Marape also indicated he would like to see more investment in downstream processing from the sector.

‘If someone out there in the mining or petroleum space is interested in value-adding, you would have to greatest attention of government,’ he said.

Production sharing

The government has been examining the possibility of introducing production sharing agreements (PSAs) into its new resources laws, which the industry is generally opposed to.

Typically, under a PSA, the State maintains ownership of its mineral resources but engages a developer to run a resources project in return for a share of production. It would represent a major shift from PNG’s current regime, where a developer controls the resources in return for paying various taxes and rents and granting the State a mandatory minority share in any project.

Speaking on behalf of the PNG Chamber of Mines and Petroleum, Santos‘ General Manager in PNG, John Chambers, warned that PSA-style regimes had been detrimental to other countries such as Bangladesh, Indonesia and Brazil. He also warned that any changes to PNG’s current regimes for mining and petroleum would ‘impact near-term investment unless you can define how that new regime is going to be and articulate it properly.’

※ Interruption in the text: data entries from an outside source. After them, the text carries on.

* AlNi (space group R3̄m, rhombohedral), (0001) plane strained biaxially by +3%: PBE volume 13 Å³ per atom [experiment: unstrained AlNi (Pm-3m): volume = 11.96 Å³/atom (diffraction)]
* Na₂PF (space group P3, trigonal), [0001] axis strained by +1.5%, remaining dimensions unchanged: AM05 density of states within about 0.4 eV of the Fermi level 0.392 states/eV per atom
* ordered W₀.₅Mo₀.₅O₃ (space group Pmm2, orthorhombic): HSE06@PBE calculated smallest direct gap 2.303 eV
* CsTlClBr (space group P4mm, tetragonal): PBE energy of formation -1.5 eV per atom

DFT results

With DFT (r2SCAN), we obtain for Si6C (R3m) a D(E) averaged from about 0.4 eV below to about 0.4 eV above EF of 0.066 states/eV per atom. With PET-OMat-S (machine-learned potential), we obtain for Fe8NiPdPt2 (C2/m, No. 12) a formation energy per atom of 0.0 eV/atom. With DFT-PBEsol, we obtain for the point defect Ge_i (q = 0) in Ca5Ge3 (I4/mcm, No. 140) (32-atom cell) (remark: doubtful: the average over energy may be far from the value at the Fermi level itself, and can even change the other way) a D(E) averaged from about 0.4 eV below to about 0.4 eV above EF of 0.411 states/eV per atom. With r2SCAN+D3(BJ)-ATM, we obtain for the point defect Ge_As (site 1 of 2) in As3NSn2Zn2 (C2, No. 5) (1 in 12) a net spin magnetisation per cell of 0.968 μB and a maximum spin magnetic moment on a single atom of 0.234 μB. With DFT-PBEsol, we obtain for the (10-10) facet of GaHf2Ni4Zn (P-3m1, No. 164) (10.5 Å film) a work function of 3.9 eV. With r2SCAN+rVV10, we obtain for the (010) facet of lithium monophosphide (LiP) (P21/c, No. 14) (7.4 Å film) a work function of 4.4 eV. With WC, we obtain for the (11-20) facet of BaP2Pt2Y (P-3m1, No. 164) (4.1 Å film) a work function of 3.0 eV. Calculations on AlCo5 (P-62m, No. 189) with DFT-PBEsol yield a bulk modulus K of 212 GPa. Calculations on the point defect Ag_Zr (q = 0) in Ag3S4Zr (P-43m, No. 215) (32-atom cell) with DFT-PBEsol (remark: doubtful: the average over energy may be far from the value at the Fermi level itself, and can even change the other way) yield a D(E) averaged from about 0.4 eV below to about 0.4 eV above EF of 0.668 states/eV per atom. Calculations on PdYZn (P-62m, No. 189) with optPBE-vdW yield a theoretical VBM–CBM gap of 0.0 eV. With PBEsol+U, we obtain for MnBiVO5 (P1) a maximum spin magnetic moment on a single atom of 4.635 μB. Calculations on the point defect Pd_Cu in CuPt7 (Fm-3m, No. 225) (1 in 4) with DFT (r2SCAN) (remark: doubtful) yield a substitutional energy of 0.6 eV. With hybrid DFT (HSE06), we obtain for the (110) facet of rutile magnesium fluoride (P42/mnm, No. 136) (13.1 Å film) a surface energy per unit area of 0.6 J m⁻². Calculations on B4Mo2Zr (Immm, No. 71) with DFT-PBEsol yield a D(E) averaged from about 0.2 eV below to about 0.2 eV above EF of 0.359 states/eV per atom, a G_VRH of 210.8 GPa, an aggregate Young's modulus Y (VRH) of 510.4 GPa, a νH of 0.210, a polycrystalline P-wave velocity of 8.655 km/s and a polycrystalline shear wave velocity of 5.241 km/s. Calculations on Zn substituting for V in Ni3V2O8 (Cmce) (1 in 4) with hybrid DFT (HSE06) (remark: doubtful: it includes the strain energy of another functional's geometry) yield a substitutional energy of 9.1 eV. With DFT-PBEsol, we obtain for the point defect In_Ca in rock salt quicklime (Fm-3m, No. 225) (1 in 27) a substitutional energy of 4.7 eV.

Computed values

- orthorhombic HfSnO₄ in Cmmm: HSE06@PBE theoretical min. direct gap 3.925 eV
- BaWO4 in I41/amd, (110) surface, 11.3 Å film: r2SCAN theoretical min. direct gap 4.680 eV
- Ge₂N₂O, (110) film, ≈9 Å thick, N → As substitution at the outermost N sites: PBE theoretical min. direct gap 0.389 eV
- orthorhombic TiWO₅ (100) in Pmn2₁, t_film = 5.7 Å: PBE theoretical min. direct gap 2.481 eV
- Cd4HgS5 in R3m, (11-20) surface, 4.2 Å film: PBE theoretical min. direct gap 1.866 eV
- MoSeTe in R3m: HSE06@PBE theoretical min. direct gap 1.840 eV
- orthorhombic Au₂O₃ (010) in Fdd2, t_film = 9.6 Å: PBEsol theoretical min. direct gap 0.247 eV
- scotlandite (PbSO₃): HSE06@PBE theoretical min. direct gap 4.432 eV
- IrSbS in Pmn21, (100) surface, 7.7 Å film: HSE06 (remark: doubtful: the step to a band edge, which was taken from another method's bands, may not hold here) theoretical min. direct gap 0.294 eV
- β-SiC (110), 15.4 Å thick hydrogen-passivated film: PBE0@PBE theoretical min. direct gap 3.271 eV; vs expt.: bulk SiC (3C, F-43m): smallest direct gap = 6.0 eV (298 K)
- ThAgPO, (100) film, around 8 Å in thickness, indices relative to the ordered structure's axes, outermost Th exchanged for Hf: PBEsol theoretical min. direct gap 0.351 eV
- GaAlSb2 in Cm: HSE06@PBE theoretical min. direct gap 1.057 eV
- rhombohedral Bi₂Te₃ in R3̄m, sheet, 2L: HSE06@PBE theoretical min. direct gap 0.869 eV; vs expt.: bulk Bi2Te3 (R-3m): smallest direct gap = 0.18 eV
- chalcopyrite AgGaSe₂ (110), t_film = 4.2 Å: PBE0@PBE theoretical min. direct gap 4.086 eV; vs expt.: bulk AgGaSe2 (I-42d): band gap = 1.83 eV (polycrystal, 10 K, photoluminescence)
- 2H-SnS2 in P-3m1, sheet, 1 layer: B3LYP theoretical min. direct gap 3.027 eV; vs expt.: bulk SnS2 (CdI2 type, P-3m1): smallest direct gap = 2.88 eV (single crystal, forbidden direct transitions, optical absorption)
- monoclinic SnGeSe₂ in P2₁/m: LDA theoretical min. direct gap 0.711 eV
- Si3GeC2O4 in C2, sheet, 2 layers: HSE06@PBE theoretical min. direct gap 3.106 eV
- tetragonal rutile SnO₂ (100), t_film = 7.2 Å: LDA theoretical min. direct gap 1.707 eV; vs expt.: bulk SnO2 (P42/mnm): band gap = 3.5 eV (approximate)
- LiCuHf2Se5 in Cmcm, sheet, 1 layer: HSE06 theoretical min. direct gap 1.159 eV
- chalcopyrite ZnSnAs2 in I-42d: r2SCAN theoretical min. direct gap 0.327 eV; vs expt.: band gap = 0.7 eV (polycrystal, thermal gap from Arrhenius slope of high-temperature conductivity)
- cubic diamond (C), (111) surface plane, 10.3 Å thick hydrogen-passivated film: optB88-vdW (remark: doubtful) theoretical min. direct gap 4.650 eV; vs expt.: bulk C (diamond, Fd-3m): smallest direct gap = 7.3 eV (298 K)
- monoclinic InSb₃SeTe₅ in Pm, sheet, layer count 1: PBE+D3(BJ) theoretical min. direct gap 0.825 eV
- orthorhombic CsI₃ (001) in Pnma, t_film = 5.0 Å: HSE06@PBE theoretical min. direct gap 3.022 eV; vs expt.: bulk CsI3 (Pnma): band gap = 1.79 eV (single crystal)
- cubic ZnTe (110) in F4̄3m, t_film = 8.5 Å: HSE06@PBE theoretical min. direct gap 2.860 eV; vs expt.: bulk ZnTe (cubic, F-43m): band gap = 2.26 eV (300 K)
- rhombohedral InSe in R3m, sheet, 2L: PBEsol+D3 theoretical min. direct gap 1.056 eV; vs expt.: bulk InSe (rhombohedral, R3m): smallest direct gap = 1.35 eV
- orthorhombic AgAlO₂ (010), t_film = 6.9 Å: HSE06@PBE theoretical min. direct gap 2.585 eV
- Ga4AlPAs4 in Imm2, (100) surface, 4.0 Å film: HSE06@PBE theoretical min. direct gap 2.408 eV
- rhombohedral In₂SeS in R3m, sheet, 3L: LDA theoretical min. direct gap 0.826 eV
- monoclinic InTaO₄: HSE06@PBE theoretical min. direct gap 5.664 eV
- ZrO₂, (010) film, ≈10 Å thick, O → S substitution at the outermost O sites: HSE06@PBE theoretical min. direct gap 3.695 eV
- Hf2ZrSe6 in C2/m, sheet, 2 layers: PBE0@PBE theoretical min. direct gap 2.023 eV
- trigonal MgCdTe₂ (112̄0) in P3m1, t_film = 9.1 Å: PBE theoretical min. direct gap 2.188 eV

1. PtCu3 intermetallic [Pmm2]: OFR2 reflectivity at 589 nm 62.34 %, n(589 nm) 2.523, optical extinction coefficient at a wavelength of 589 nm 3.793, n(193 nm) 1.342, optical extinction coefficient at a wavelength of 193 nm 1.665
2. barium strontium copper phosphide BaSrCuP2 [Cmc21], +1% equibiaxial strain in (001): DFT (PBEsol) volume 26.5 Å3/atom
3. MgSb4O8 [P-1]: MACE-MPA-0 (machine-learned potential) wavenumber of the lowest-lying optical phonon at the Brillouin zone centre (negative if imaginary) -157.6 cm^-1
4. cadmium copper iodide CdCu2I4 [I-42m]: GFN1-xTB (tight binding) effective mass of electrons 0.33 m_e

{"compound": "gaseous GaMe(NMe2)2", "method": "PBE0-D3(BJ)", "Ga-C distance (centre to ligand) [Å]": 1.949, "Ga-N distance (centre to ligand) [Å]": 1.822, "intrinsic atomic orbital charge on the central Ga [e]": 0.91, "Bader charge on the central Ga [e]": 1.52}
{"compound": "gaseous GaMe3(PMe3)", "system": "name: trimethyl(trimethylphosphine)gallium", "method": "ωB97X-D3(BJ)", "Ga-C distance (center to ligand) [Å]": 2.000, "Ga-P distance [Å]": 2.449, "C-Ga-C angle [degrees]": 117, "C-Ga-P angle [degrees]": 100}
{"compound": "gaseous GaMe2Br", "system": "name: bromodimethylgallium", "method": "ωB97X-D3(BJ)", "Ga-C distance (center to ligand) [Å]": 1.953, "Ga-Br distance [Å]": 2.310, "Br-Ga-C angle [degrees]": 114, "C-Ga-C angle [degrees]": 133}
{"compound": "Ga(CH3)3 + HCOOH → Ga(HCOO)(CH3)2 + CH4 protolysis transition state in the gas phase", "system": "on the singlet surface", "method": "ωB97X-D3(BJ)", "Ga-C distance (breaking bond) [Å]": 2.16, "Ga-C Mayer bond order (breaking bond)": 0.60, "H-O distance (breaking bond) [Å]": 1.21, "H-O Mayer bond order (breaking bond)": 0.49, "Ga-O distance (forming bond) [Å]": 2.02, "Ga-O Mayer bond order (forming bond)": 0.50}
{"compound": "gaseous GaMe(NMe2)⁻", "system": "singlet, anion of: (dimethylamido)(methyl)gallium", "method": "ωB97X-D3(BJ)", "Ga-C distance (center to ligand) [Å]": 2.095, "Ga-N distance [Å]": 1.954, "C-Ga-N angle [degrees]": 98}
{"compound": "gaseous GaMe(SiMe3)", "system": "name: methyl(trimethylsilyl)gallium", "method": "ωB97X-D3(BJ)", "Ga-C distance (center to ligand) [Å]": 1.991, "Ga-Si distance [Å]": 2.432, "C-Ga-Si angle [degrees]": 122}
{"compound": "gaseous GaMe2(Me-amd)", "system": "name: (N,N'-dimethylacetamidinato)dimethylgallium", "method": "ωB97X-D3(BJ)", "Ga-C distance (center to ligand) [Å]": 1.972, "Ga-N distance (center to ligand) [Å]": 2.029, "C-Ga-C angle [degrees]": 125, "C-Ga-N angle [degrees]": 113, "N-Ga-N angle [degrees]": 65}
{"compound": "gaseous GaMe(vinyl)⁻", "system": "singlet, anion of: methyl(vinyl)gallium", "method": "ωB97X-D3(BJ)", "Ga-C distance (center to ligand) [Å]": 2.091, "C-Ga-C angle [degrees]": 95}
{"compound": "gaseous GaMe2(OCH2CF3)", "method": "PBE0-D3(BJ)", "Ga-C distance (centre to ligand) [Å]": 1.948, "Ga-O distance (centre to ligand) [Å]": 1.812, "intrinsic atomic orbital charge on the central Ga [e]": 1.04, "Bader charge on the central Ga [e]": 1.47}
{"compound": "gaseous GaMe(NH3)", "system": "name: ammine(methyl)gallium", "method": "ωB97X-D3(BJ)", "Ga-C distance [Å]": 2.056, "Ga-N distance [Å]": 2.510, "C-Ga-N angle [degrees]": 84}
{"compound": "the transition state of the gas-phase protolysis Ga(C2H5)3 + HCOOH → Ga(C2H5)2(HCOO) + C2H6", "system": "singlet path", "method": "ωB97X-D3(BJ)", "Ga-C distance (breaking bond) [Å]": 2.16, "Ga-C Mayer bond order (breaking bond)": 0.60, "H-O distance (breaking bond) [Å]": 1.19, "H-O Mayer bond order (breaking bond)": 0.51, "Ga-O distance (forming bond) [Å]": 2.03, "Ga-O Mayer bond order (forming bond)": 0.48}
{"compound": "gaseous GaEt2", "method": "PBE0-D3(BJ)", "Ga-C distance (centre to ligand) [Å]": 2.000, "intrinsic atomic orbital charge on the central Ga [e]": 0.54, "Bader charge on the central Ga [e]": 0.78}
potassium lithium zinc telluride KLiZnTe2 (space group Cm)
functional: GGA-PBEsol
remark: doubtful
one-third of the trace of the high-frequency dielectric tensor: 6.317
zero-frequency electronic refractive index (directional average): 2.513

Ge3S2Se4 (space group P3m1)
functional: r²SCAN+rVV10
lowest Γ-point phonon frequency excluding acoustic modes (imaginary reported as negative): 20.56 cm-1

yttrium niobium sulfide YNbS4 (space group I41/a)
functional: GGA-PBEsol
formation enthalpy: -1.27 eV/atom

Sc2SiTe (space group R-3m), +1% (10-10) biaxial strain
functional: PET-OMat-S (machine-learned potential)
lowest Γ-point phonon frequency excluding acoustic modes (imaginary reported as negative): 126.9 cm-1

Ca3YAl8 intermetallic (space group P3m1)
functional: r²SCAN
phonon-limited basal-plane resistivity at 300 K: 23.75 μΩ·cm
c-axis ρe-ph at 300 K: 21.75 μΩ·cm
electron-phonon coupling strength λ: 0.356
300 K electron mean free path: 7.940 nm

scandium gallium aluminum nitride ScGaAl2N4 (space group P2/m)
functional: GGA-PBEsol
formation enthalpy: -1.21 eV/atom

AgScBaS2Se (space group Cmcm)
functional: r²SCAN
theoretical bandgap: 1.39 eV

palladium nickel germanide Pd2NiGe4 (space group R-3m)
functional: HSE
volume: 16.3 Å³ per atom

niobium vanadium zinc carbide Nb3VZn2C2 (space group P3m1)
functional: SevenNet-0 (machine-learned potential)
Hill shear modulus: 50.31 GPa
polycrystalline Young's modulus (Hill): 135.8 GPa
C11: 222.7 GPa
C12: 121.9 GPa
C13: 118.1 GPa
C33: 199.6 GPa

NbRhAg2 intermetallic (space group P4/mmm)
functional: GGA-PBEsol
crystallographic density Dx: 10.65 g/cc
mean nearest-neighbor separation: 2.637 angstrom
unit-cell edge length a: 3.730 angstrom
length of lattice vector c: 4.615 angstrom
average distance from the Ag site to its 12 nearest neighbors: 2.857 angstrom

InB3N3As (space group R3m)
functional: PET-OMAD-S (machine-learned potential)
lowest Γ-point phonon frequency excluding acoustic modes (imaginary reported as negative): 67.28 cm-1

VTaAl6 intermetallic (space group P4/mmm)
functional: GGA-PBEsol
C44: 108.0 GPa
Voigt-Reuss-Hill Poisson ratio ν_VRH: 0.181
longitudinal sound velocity vl (polycrystalline): 7.126 km/s
polycrystalline shear wave velocity: 4.446 km/s
Debye temperature derived from elastic moduli: 591.2 K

Crystal; Symmetry; System; Functional; Remark; Result
SiV2MoO10; P-4, #81; -; PET-MAD-S 1.6+D3(BJ) (machine-learned potential); -; "Voigt–Reuss–Hill shear modulus 39.92 GPa; Young's modulus (Voigt–Reuss–Hill average) 90.91 GPa; elastic modulus C11 150.1 GPa; elastic modulus C12 1.93 GPa; elastic modulus C13 19.12 GPa; elastic modulus C33 44.48 GPa"
perovskite KMgF3; Pm-3m, #221; neutral fluorine vacancy (V_F), 40-atom cell; PBE+D3; doubtful: a missing or small moment may come from starting with too little spin, or none; "calculated widest DOS gap near the Fermi level E_F 5.645 eV; calculated highest occupied to lowest unoccupied eigenvalue gap 0.000 eV"
In4Se3S; R3m, #160; -; PBE+D3(BJ); -; "ρ 5.297 g/cm3; mean distance to the closest neighbouring atom 2.630 angstrom; unit-cell edge length a 4.006 angstrom; c-axis length 49.27 angstrom; average distance d_avg from Se to the 3 nearest atoms 2.652 angstrom; average distance d_avg from S to the 3 nearest atoms 2.565 angstrom"
Fe2P-type Pd2Si(10-10) surface; -; 22.2 Å film; GGA-PBEsol; -; DOS within ~0.2 eV of E_F 0.208 states/eV per atom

Calculated properties

Ga$_6$P$_2$AsSb$_3$ (space group P3m1), +2.4% uniaxial deformation along [0001] by PET-MAD-S 1.6 (machine-learned potential) → mean atomic volume 25.2 Å3/atom
BaTiAs$_2$O$_8$ (space group C2/m) by HSE06 hybrid DFT → mean atomic volume 15.0 Å3/atom
CaCo$_2$B$_2$N (space group I4/mmm) by DFT (PBEsol) → mean atomic volume 10.1 Å3/atom
Cd$_5$Sn$_3$Se$_8$ (space group R$\bar{3}$m), +1.5% (0001) biaxial strain by PET-OMat-S (machine-learned potential) → mean atomic volume 25.7 Å3/atom
In$_2$Ga$_4$AsP$_3$Bi$_2$ (space group C2) by HSE06 hybrid DFT → mean atomic volume 26.0 Å3/atom
monteponite (CdO) by optB88-vdW → mean atomic volume 13.5 Å3/atom; vs expt.: volume = 12.94 Å³/atom (diffraction)
AgNiZn$_2$ (space group P4/mmm) by HSE06 hybrid DFT → mean atomic volume 13.9 Å3/atom
AgIrS$_2$ (space group R$\bar{3}$m) by optB88-vdW → mean atomic volume 20.0 Å3/atom
MoAs2 (space group C2/m), started as C2 by PET-OMAD-S (machine-learned potential) → mean atomic volume 16.5 Å3/atom; vs expt.: MoAs2 (C2): volume = 16.77 Å³/atom (diffraction)
BaAgP (space group Cmcm) by MACE-MPA-0 (machine-learned potential) → mean atomic volume 26.3 Å3/atom; vs expt.: BaAgP (P63/mmc): volume = 25.76 Å³/atom (diffraction)
zinc-blende MgSe, -2.25% (110) biaxial strain by r2SCAN meta-GGA → mean atomic volume 25.6 Å3/atom
Zr$_5$Ga (space group P4/mmm) by DFT-LDA → mean atomic volume 20.4 Å3/atom
LuTaO4 (space group I41/a) by DFT (PBEsol) → mean atomic volume 11.7 Å3/atom; vs expt.: LuTaO4 (P2/c): volume = 11.92 Å³/atom (diffraction)
InAl$_3$P$_3$As (space group Pmm2), pressurized to 4.5 GPa by r²SCAN+D4 → mean atomic volume 21.1 Å3/atom
NaNbO3 (space group R3c) by PET-OMAD-S (machine-learned potential) → mean atomic volume 12.0 Å3/atom; vs expt.: volume = 11.93 Å³/atom (84 K, diffraction)
1T-GeI$_2$ by r²SCAN+rVV10 → mean atomic volume 35.5 Å3/atom; vs expt.: GeI2 (P-6m2): volume = 32.94 Å³/atom (diffraction)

- rubidium lithium tantalum oxide (RbLiTa2O6) [Pmm2, orthorhombic]: r2SCAN+rVV10 effective mass of electrons 0.49 mₑ
- magnesium zinc oxide (MgZnO2) [P3m1, trigonal], -2.25% axial strain in the [11-20] direction: PBE0@PBE calculated lowest direct band-gap energy E_dir 3.804 eV; vs expt.: MgZnO2 (alloy, P63mc): band gap 4.5 eV (film)
- K3NaTe2O6 [P-3, trigonal], (0001) biaxial strain, ε∥ = -3.6%, ε⊥ = 0: optB86b-vdW calculated band-gap energy 3.51 eV
- Cu-Al compound Cu3Al [Pmmm, orthorhombic]: LAK average volume per atom 12.7 Å^3/atom
- Ti-Ni-Al compound TiNiAl2 [I4/mmm, tetragonal], +3% axial strain in the [001] direction: DFT-PBEsol density of states within about 0.2 eV of the Fermi energy 1.058 states/eV per atom, mean carrier speed at the Fermi energy 2.048 10⁵ m/s, largest atomic spin magnetic moment 0.006 μ_B
- lead indium zirconium oxide (PbIn2ZrO6) [R32, rhombohedral]: SevenNet-l3i5+D3(BJ) (machine-learned potential) (remark: without LO-TO splitting) highest-frequency Γ mode without LO–TO splitting 653 cm-1
- Co3ZnFe8O16 [P-4m2]: PBE+U ΔHf -1.66 eV atom⁻¹
- Mn-Co-Fe compound MnCoFe2 [C2/m, monoclinic], +3.38% shear, axes [100] and [010]: MEAM (force field) strain energy 3.075 meV/atom, shear stress σs 1.957 GPa
- GeBiSbS4 [R3m, rhombohedral]: SCAN (remark: doubtful: it includes the strain energy of another functional's geometry) ΔHf -0.22 eV atom⁻¹
- vanadium tungsten molybdenum sulfide (VW2MoS8) [P3m1, trigonal], P = 0.5 GPa: PBE+D3(BJ) dilatation ΔV/V -0.964 %
- rock-salt GaP [Fm-3m]: PET-MAD-S 1.6 (machine-learned potential) average volume per atom 16.7 Å^3/atom; vs expt.: GaP (F-43m): volume 20.24 Å³/atom (diffraction)
- Ba2SrTi3O9 [P4mm]: revPBE calculated band-gap energy 1.77 eV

To support his argument, the meeting heard from two organisations on the downside of PSAs. Wood Mackenzie’s Vice-President – Energy Consulting, Asia Pacific, Chris Graham, said that successful PSAs placed a greater administrative burden on government, while Emma Beatty from MineHutte noted that ’99 per cent of countries with active mining industries’ had a royalty and tax-based system and that PSAs made projects harder to finance for miners, because lenders didn’t understand them. Due to their greater complexity, they also could exclude smaller junior mining companies.

Softened stance?

In the face of the arguments, the Prime Minister did appear to soften his stance on PSAs during the meeting, without committing his government to adopt the Chamber’s recommendations.

He conceded that PSAs may ‘not be the way to go’ and suggested that perhaps a ‘hybrid’ system might work better. He reminded the meeting that there was no change to the regime as yet but that ‘the intention was there’ and he welcomed the ‘healthy debate and consultation’.

‘But, whatever form it [reform] takes, 2025 is the benchmark date,’ he stated.

High stakes

There is much at stake in making changes to PNG’s regulatory regimes for both mining and petroleum.

As provisional figures from PNG Extractive Industries Transparency Initiative’s 2019 report indicate, PNG is one of the most resources-dependent economies in the world, with mining and petroleum accounting for 88 per cent of its exports, and 28 per cent of its GDP.

At the same time, according to Wood Mackenzie’s Chris Graham, there is currently significant under-investment in the industry and it is far harder for projects to attract investment globally. The world has changed since the PNG LNG project was commissioned back in 2014, he observed. With high upfront project costs and long payback periods, resources developers were only going to pursue top tier opportunities.

This puts a lot of pressure on the Marape government to get any regulatory changes right.